Social Skills =Survival Skills




No one would talk much in society if they knew how often they misunderstood others.
Johann Wolfgang von Goethe
We try to prepare our boys the best we can, as we teach them how to deal with the different challenges they will face in life. Before we place them behind the wheel of a car, we teach them about safety and about driving rules and etiquette. Before we take them out into the boonies, we teach them basic survival skills. Even as they head off to college, they are required to take an intro class to college life. We don’t just drop them off expecting them to simply “figure it out as they go along.” That would be really irresponsible on our end as we are basically setting them up to fail. 

So, if we do this for most of their lives, why don’t we do the same with something as critical to everyday life as social interaction and social living? We cast them off into the world expecting them to survive unscathed a world of social nuances. We then spend years wondering why they became introverts, or develop social anxieties, or anti-social behavior, or why something as simple as how to express themselves and understand the needs of others becomes so difficult for them.

Keep in mind that I am not blaming any of society’s ills on bad parenting, as bad kids can come from good parents just as often as good kids come from bad parents. Also, with the available resources within today’s hyper-connected society, anyone can learn what they need or want from anywhere. A man should understand that if he has to deal within an environment; wouldn’t it be in his best interest to have the proper tools and skills to thrive within that environment?

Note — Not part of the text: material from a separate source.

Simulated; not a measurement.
{"title": "On amorphous Al₂O₃ with 7.2 F per nm², one Al atom takes 1 PMe₃", "sort": "ligand addition", "process": "A model of a step in thermal atomic layer etching. Materials and reagents are varied systematically, so this pair needn't be a known or workable etch.", "surface": "amorphous Al₂O₃ with 7.2 F per nm². The reacting atom is one of the top Al atoms, chosen for its bonds to F. It starts with 2 O and 2 F as neighbours, of which 1 F is terminal.", "notation": "Each energy is that of its equation's right side less the left, so it's negative where energy is released. What isn't in square brackets is a gas. PMe₃ is trimethylphosphine.", "series": [{"series": "On fluorides and fluorinated surfaces, a metal atom takes 1 PMe₃", "what_changes": "the surface", "here": "amorphous Al₂O₃ with 7.2 F per nm²"}, {"series": "On surfaces of Al₂O₃ that end in a halide, a metal atom takes 1 PMe₃", "what_changes": "the face or the site", "here": "amorphous Al₂O₃ with 7.2 F per nm²"}, {"series": "On amorphous Al₂O₃ with 7.2 F per nm², one Al atom takes 1 of a neutral base", "what_changes": "the ligand", "here": "PMe₃"}, {"series": "On amorphous Al₂O₃ with 7.2 F per nm², one Al atom takes one PMe₃ after another", "what_changes": "their number", "here": 1}], "method": {"slab": "The slab was cut from a glass that the learned potential PET-MAD-S 1.6 quenched from the melt, and that r²SCAN+rVV10 relaxed to zero stress. Its lower part is held, and carries three split water molecules. That potential placed the water, and annealed the slab, and r²SCAN+rVV10 then chose among several forms. The top's F atoms took the places of the hydroxyls from four split water molecules. A search with that potential then led to a lower form of its top, which DFT confirmed and relaxed. For this record DFT relaxed all but the 52 held atoms of the slab's 103 (Al₃₆H₆O₅₃F₈), in a periodic cell of 10.36 by 10.70 Å at 90° (1.11 nm²) that is 30 Å high.", "dft": "Plane-wave PAW DFT in our DFT code, with a cutoff of 570 eV (around which the plane waves fade out), the Γ point alone, Gaussian smearing of 0.02 eV and a dipole correction. Each gas is one molecule in a box, at the same cutoff. Structures were converged on r²SCAN+rVV10's own forces, to 0.03 eV/Å unless a doubt says otherwise, by our optimiser, in which a learned potential only chooses the next point. Each energy is then a single point with a search for lower electronic states, magnetic ones included. The values in HSE06-D3(BJ), rev-vdW-DF2, RPBE and ωB97M-V are such single points on r²SCAN+rVV10's structures, and not those methods' own minima or saddles. RPBE has no dispersion term, so can put a state that dispersion binds, as it does a large adsorbed molecule, far too high.", "search": "Each changed surface was searched with the potential PET-MAD-S 1.6, learned from r²SCAN without spin, with D3(BJ) added, in 192 to 576 relaxations from random starts, short hot dynamics, ligands placed anew and hops of anions. Only forms in which every ligand is whole and bonded to the reacting atom, and no other metal atom has moved by over 1.6 Å, were counted. Those counts include a deeper search, from new starts and with more moves of anions, for the surface without its Al atom and 3 F. Molecules' shapes and spins were searched with the learned potential OrbMol-v2. DFT relaxed the lowest one or few of each, and its own lowest is given. A lower form may exist."}, "known_errors": ["This sort of step hasn't been checked against measurements on surfaces.", "A search with twice the effort and another seed led DFT to a form of one of the changed surfaces over 0.1 eV lower in 11 of 46 repeated cases (by up to 1.33 eV). Those repeats were made without any deeper search. On halides, slabs with 1.5 to 2.1 times the atoms changed 12 cases' energies by 0.076 eV on average (2.1% of their mean size), and by at most 0.22. VASP, on the same structures and where it found the same total moments, changed 26 cases' energies by 0.035 eV on average (1.3% of their mean size), and by at most 0.18. A finer k-mesh changed 24 cases' energies by 0.007 eV on average (0.2% of their mean size), and by at most 0.08.", "With two or more ligands on the atom, one search alone can miss a far lower form. On matching slabs of Hf and Zr compounds, its summed uptakes agreed within about 0.2 eV for one ligand, but with more they differed by 0.6 to 1.5 eV in 10 of 38 pairs. With a deeper search on both, 10 of 64 pairs still differed by 0.5 to 3.0 eV.", "Molecules and crystals passed our check of the changes between like cases, against measured or tabulated enthalpies, which include the vibrations that these energies lack. r²SCAN+rVV10's mean errors, with their shares of the enthalpies' mean size, were 0.17 eV (5%) for 19 sublimations of halides, 0.10 eV (9%) for 13 gaseous dimers and adducts, 0.31 eV (33%) for 9 gas reactions that each exchange two to four F for Cl (half of it from InF₃ alone) and 0.33 eV (35%) for 4 reactions that form gaseous acetylacetonates. In the first two groups its values mostly lie above the enthalpies. On r²SCAN+rVV10's structures the four shares were 4, 8, 50 and 52% in HSE06-D3(BJ); 11, 10, 39 and 46% in rev-vdW-DF2; 43, 42, 41 and 53% in RPBE; 4, 5, 35 and 24% in ωB97M-V.", "Energies are electronic ones, extrapolated to no smearing, with no zero-point, thermal or entropy terms and no spin–orbit coupling. They hold for this slab and coverage, and the slab's size wasn't varied for this case.", "These are differences between minima. No barrier was calculated, nor any decomposition of the ligands, and each gas is the one written molecule, though some would condense or form larger ones.", "The starting slab is metastable: a search of its whole face found a form about 0.6 eV a cell below the prepared one in r²SCAN+rVV10. Where a step also lets the slab relax towards such a form, its energies include that gain."], "doubts": ["This is one patch of 1.1 nm² of one glass, whose sites differ from each other and from other patches'."], "values": [{"quantity": "energy to take up the last ligand", "definition": "[the starting surface] + PMe₃ → [the surface with 1 PMe₃ on its Al atom]", "eV": {"r²SCAN+rVV10": -1.67, "HSE06-D3(BJ)": -1.79, "rev-vdW-DF2": -1.51, "RPBE": -0.76, "ωB97M-V": -1.59}, "agreement": "The 4 methods with dispersion agree on the sign, and span 0.28 eV, or 17% of r²SCAN+rVV10's value. RPBE, without dispersion, has the same sign as r²SCAN+rVV10."}, {"quantity": "energy for the atom to leave with its ligands", "definition": "[the surface with 1 PMe₃ on its Al atom] → [the surface without its Al atom and 3 F] + AlF₃(PMe₃)", "eV": {"r²SCAN+rVV10": 3.31, "HSE06-D3(BJ)": 3.34, "rev-vdW-DF2": 2.76, "RPBE": 1.2, "ωB97M-V": 3.22}, "agreement": "The 4 methods with dispersion agree on the sign, and span 0.58 eV, or 18% of r²SCAN+rVV10's value. RPBE, without dispersion, has the same sign as r²SCAN+rVV10."}, {"quantity": "energy for the atom to leave as its plain halide", "definition": "[the starting surface] → [the surface without its Al atom and 3 F] + AlF₃", "eV": {"r²SCAN+rVV10": 3.32, "HSE06-D3(BJ)": 3.21, "rev-vdW-DF2": 2.76, "RPBE": 1.75, "ωB97M-V": 3.16}, "agreement": "The 4 methods with dispersion agree on the sign, and span 0.56 eV, or 17% of r²SCAN+rVV10's value. RPBE, without dispersion, has the same sign as r²SCAN+rVV10."}, {"quantity": "energy of the whole removal from this site", "definition": "[the starting surface] + PMe₃ → [the surface without its Al atom and 3 F] + AlF₃(PMe₃)", "eV": {"r²SCAN+rVV10": 1.64, "HSE06-D3(BJ)": 1.54, "rev-vdW-DF2": 1.26, "RPBE": 0.44, "ωB97M-V": 1.63}, "agreement": "The 4 methods with dispersion agree on the sign, and span 0.38 eV, or 23% of r²SCAN+rVV10's value. RPBE, without dispersion, has the same sign as r²SCAN+rVV10."}], "notes": ["With 1 PMe₃, 1 of the surface's own F has gone to a new site on other atoms, and that state's energy includes this."], "states": {"about": "All of these are r²SCAN+rVV10's, unless a key names another method. An atom's number is its place in the cell, and a bonded neighbour is any atom within about 1.3 times the sum of the covalent radii. A slab's gap and edges are those of the whole thin slab at its k-points, surface states and underside included, so they aren't the material's own. Where a molecule has no bound empty level, its LUMO is a state of its box. The dipole is the whole cell's, and is positive where its positive end is on top. Numbers differ from state to state. Positions are those of the reacting atom, its ligands and their bonded neighbours, or of the atoms around a vacancy, with the vacuum along +z.", "each": [{"state": "the starting surface", "formula": "Al₃₆H₆O₅₃F₈", "bonded_neighbours_Å": {"Al84": "F101 1.64, F100 1.75, O86 1.78, O87 1.80"}, "bonds_that_tie_it_to_the_surface_Å": {"Al84": [1.75, 1.78, 1.8]}, "bader_charges_e": {"Al84": 2.6}, "gap_eV": {"r²SCAN+rVV10": 4.63, "HSE06-D3(BJ)": 5.66}, "band_edges_from_the_vacuum_eV": {"r²SCAN+rVV10": {"highest_filled": -8.27, "lowest_empty": -3.63}, "HSE06-D3(BJ)": {"highest_filled": -9.13, "lowest_empty": -3.47}}, "dipole_e_Å": -1.2, "positions_Å": "Al84 7.92 0.13 15.73; O86 7.71 1.89 15.75; O87 6.61 -0.63 14.77; F100 9.49 0.29 14.96; F101 8.12 -0.68 17.14"}, {"state": "the surface with 1 PMe₃ on its Al atom", "formula": "Al₃₆PC₃H₁₅O₅₃F₈", "other_starts_relaxed_by_dft_lie_higher_by_eV": [0.51], "bonded_neighbours_Å": {"Al84": "F100 1.79, O86 1.84, O87 1.86, O70 1.96, P104 2.43"}, "bonds_that_tie_it_to_the_surface_Å": {"Al84": [1.79, 1.84, 1.86, 1.96]}, "ligands'_bonds_to_metal_atoms_Å": ["PMe₃: P104–Al84 2.43"], "rise_from_its_starting_place_Å": -0.38, "bader_charges_e": {"Al84": 2.54, "P104": 1.53, "sum over the ligands": 0.12}, "gap_eV": {"r²SCAN+rVV10": 4.59, "HSE06-D3(BJ)": 5.62}, "band_edges_from_the_vacuum_eV": {"r²SCAN+rVV10": {"highest_filled": -7.13, "lowest_empty": -2.54}, "HSE06-D3(BJ)": {"highest_filled": -7.98, "lowest_empty": -2.36}}, "dipole_e_Å": -0.52, "positions_Å": "O70 8.69 -1.45 14.06; Al84 8.09 -0.11 15.35; O86 7.73 1.69 15.45; O87 6.43 -0.71 14.77; F100 9.78 0.44 15.59; P104 7.80 -0.90 17.63; C105 7.65 0.55 18.70; C106 6.27 -1.83 17.89; C107 9.14 -1.88 18.34; H108 6.81 1.17 18.36; H109 7.46 0.23 19.72; H110 8.56 1.15 18.65; H111 6.37 -2.82 17.43; H112 5.44 -1.31 17.43; H113 6.10 -1.96 18.96; H114 8.99 -1.99 19.42; H115 9.14 -2.87 17.89; H116 10.09 -1.39 18.15"}, {"state": "PMe₃", "formula": "PC₃H₉", "bader_charges_e": {"P1": 1.6}}, {"state": "the surface without its Al atom and 3 F", "formula": "Al₃₅H₆O₅₃F₅", "other_starts_relaxed_by_dft_lie_higher_by_eV": [0.28, 0.71], "bonded_neighbours_Å": {"O84": "Al82 1.69, Al75 1.70", "Al82": "O74 1.68, O84 1.69, O53 1.78, O85 1.92", "Al72": "O74 1.68, O78 1.76, O70 1.80, O59 1.88", "O85": "Al60 1.76, Al51 1.79, Al82 1.92", "Al63": "O77 1.72, O52 1.79, O66 1.80, O48 1.81", "Al60": "O67 1.76, O85 1.76, O47 1.77, O48 1.79", "Al62": "O80 1.75, O67 1.79, O53 1.79, O69 1.83", "Al51": "O85 1.79, O38 1.80, O64 1.82, O59 1.85"}, "gap_eV": {"r²SCAN+rVV10": 4.07, "HSE06-D3(BJ)": 5.1}, "dipole_e_Å": -1.22, "positions_Å": "Al51 5.98 -0.50 11.75; Al60 8.16 1.92 12.06; Al62 6.11 3.45 13.72; Al63 11.06 1.40 13.57; Al72 7.09 -2.19 13.90; Al82 6.81 0.66 14.44; O84 8.17 1.27 15.23; O85 7.17 0.56 12.56"}, {"state": "AlF₃(PMe₃)", "formula": "AlPC₃H₉F₃", "bonded_neighbours_Å": {"Al1": "F3 1.66, F4 1.66, F2 1.66, P5 2.42"}, "bader_charges_e": {"Al1": 2.56, "F2": -0.89, "F3": -0.89, "F4": -0.89, "P5": 1.58}, "homo_lumo_gap_eV": {"r²SCAN+rVV10": 7.04, "HSE06-D3(BJ)": 7.3}, "positions_Å": "Al1 8.47 10.64 9.59; F2 6.98 10.59 10.33; F3 8.64 11.78 8.39; F4 9.78 10.44 10.59; P5 8.47 8.58 8.34; C6 7.20 8.53 7.04; C7 8.15 7.12 9.37; C8 10.03 8.24 7.49; H9 6.22 8.66 7.50; H10 7.23 7.59 6.49; H11 7.36 9.36 6.35; H12 8.15 6.21 8.77; H13 7.19 7.23 9.86; H14 8.92 7.05 10.13; H15 10.84 8.20 8.22; H16 9.99 7.30 6.94; H17 10.25 9.06 6.80"}, {"state": "AlF₃", "formula": "AlF₃", "bonded_neighbours_Å": {"Al1": "F4 1.63, F3 1.63, F2 1.63"}, "bader_charges_e": {"Al1": 2.6, "F4": -0.87}}]}, "run_times": ["r²SCAN+rVV10 relaxation in our DFT code, with the learned potential PET-MAD choosing the steps, 9 runs (99 to 116 atoms): 34 to 123 s each on 16 vCPUs (AMD EPYC, Intel Xeon, Intel Xeon 6975P-C).", "r²SCAN+rVV10 single point in our DFT code, with a search for lower electronic states, 9 runs (99 to 116 atoms): 38 to 70 s each on 16 vCPUs (AMD EPYC, Intel Xeon).", "search for low forms with the learned potential PET-MAD and D3(BJ), 5 runs (99 to 116 atoms): 1,644 to 3,803 s each on 16 vCPUs (AMD EPYC, Intel Xeon).", "search for low forms with the learned potential PET-MAD and D3(BJ) (103 atoms): 2,153 s on 32 vCPUs (Intel Xeon).", "rev-vdW-DF2 single point in our DFT code, with a search for lower electronic states, 4 runs (99 to 116 atoms): 43 to 75 s each on 16 vCPUs (AMD EPYC, Intel Xeon).", "RPBE single point in our DFT code, with a search for lower electronic states, 4 runs (99 to 116 atoms): 21 to 43 s each on 16 vCPUs (AMD EPYC).", "HSE06-D3(BJ) single point in our DFT code, with a search for lower electronic states, 2 runs (99 to 103 atoms): 13 to 14 s each on one H200.", "ωB97M-V single point in our DFT code, with a search for lower electronic states, 2 runs (99 to 103 atoms): 22 to 26 s each on one H200.", "HSE06-D3(BJ) single point in our DFT code, with a search for lower electronic states, 2 runs (99 to 116 atoms): 328 to 360 s each on 16 vCPUs (Intel Xeon).", "ωB97M-V single point in our DFT code, with a search for lower electronic states, 2 runs (99 to 116 atoms): 500 to 531 s each on 16 vCPUs (Intel Xeon).", "search for a molecule's low forms with the learned potential OrbMol-v2, 3 runs (4 to 17 atoms): 17 to 47 s each on 8 vCPUs (AMD EPYC).", "r²SCAN+rVV10 relaxation of a molecule in our DFT code, with the learned potential OrbMol-v2 choosing the steps, 3 runs (4 to 17 atoms): 13 to 58 s each on 16 vCPUs (AMD EPYC).", "r²SCAN+rVV10 single point of a molecule in our DFT code, with a search for lower electronic states, 3 runs (4 to 17 atoms): 29 to 59 s each on 8 vCPUs (AMD EPYC).", "rev-vdW-DF2 single point of a molecule in our DFT code, with a search for lower electronic states, 3 runs (4 to 17 atoms): 18 to 78 s each on 8 vCPUs (AMD EPYC).", "RPBE single point of a molecule in our DFT code, with a search for lower electronic states, 3 runs (4 to 17 atoms): 10 to 36 s each on 8 vCPUs (AMD EPYC).", "HSE06-D3(BJ) single point of a molecule in our DFT code, with a search for lower electronic states, 2 runs (4 to 13 atoms): 20 to 32 s each on 8 vCPUs (AMD EPYC).", "ωB97M-V single point of a molecule in our DFT code, with a search for lower electronic states, 2 runs (4 to 13 atoms): 63 to 83 s each on 8 vCPUs (AMD EPYC).", "HSE06-D3(BJ) single point of a molecule in our DFT code, with a search for lower electronic states (17 atoms): 13 s on one H200.", "ωB97M-V single point of a molecule in our DFT code, with a search for lower electronic states (17 atoms): 24 s on one H200."]}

Just consider the world we live in today, where your life and your behavior are pretty much in constant public display. Consider the amount of dysfunctional relationships and the amount of people who live in a constant state of social aggression. How much of our problems are simply that people are incapable of expressing themselves in a way others can understand? How much of our problems are simply that we are unable to understand the needs of others? How much of our problems are that we simply don’t know how to react or behave within a given situation? How many of our anxieties, our frustrations, and even our violent reactions are directly related to these issues?

We want to assume we know what we are doing in most social interactions as a way to keep up the illusion of knowledge, to others and to ourselves. As a defense mechanism we either shut out those who get too close or infer that the problem lies in the other person to avoid confronting our own shortcomings, as we assume that social skills should be simple. We want to think that talking to each other or expressing ourselves is an instinctive ability.

It’s not instinctive at all. Social skills are just as much a learned skill as riding a bike. If anything, social skills are learned to subdue and discipline our instinctive “fight/flight” reaction in many situations. We need to understand how important these skills are to teach and to learn. Only then can we avoid assuming cheating ourselves from them or picking them up only for questionable reasons.

Take the time to learn, starting by assuming you need to learn. Sometimes it’s good to assume you don’t know what you’re doing. It’s easier to realize you were right all along than to admit you were wrong. Learn to listen to others, especially when its things we don’t want to hear.  Learn to talk about yourself without bragging, but without selling yourself short. Learn that everyone is different and you can learn from everyone, no matter how much you might disagree with them. Learn that being social is both, about being sympathetic as it is standing up for yourself. Empower yourself by defining your boundaries and empower others by opening up those same boundaries.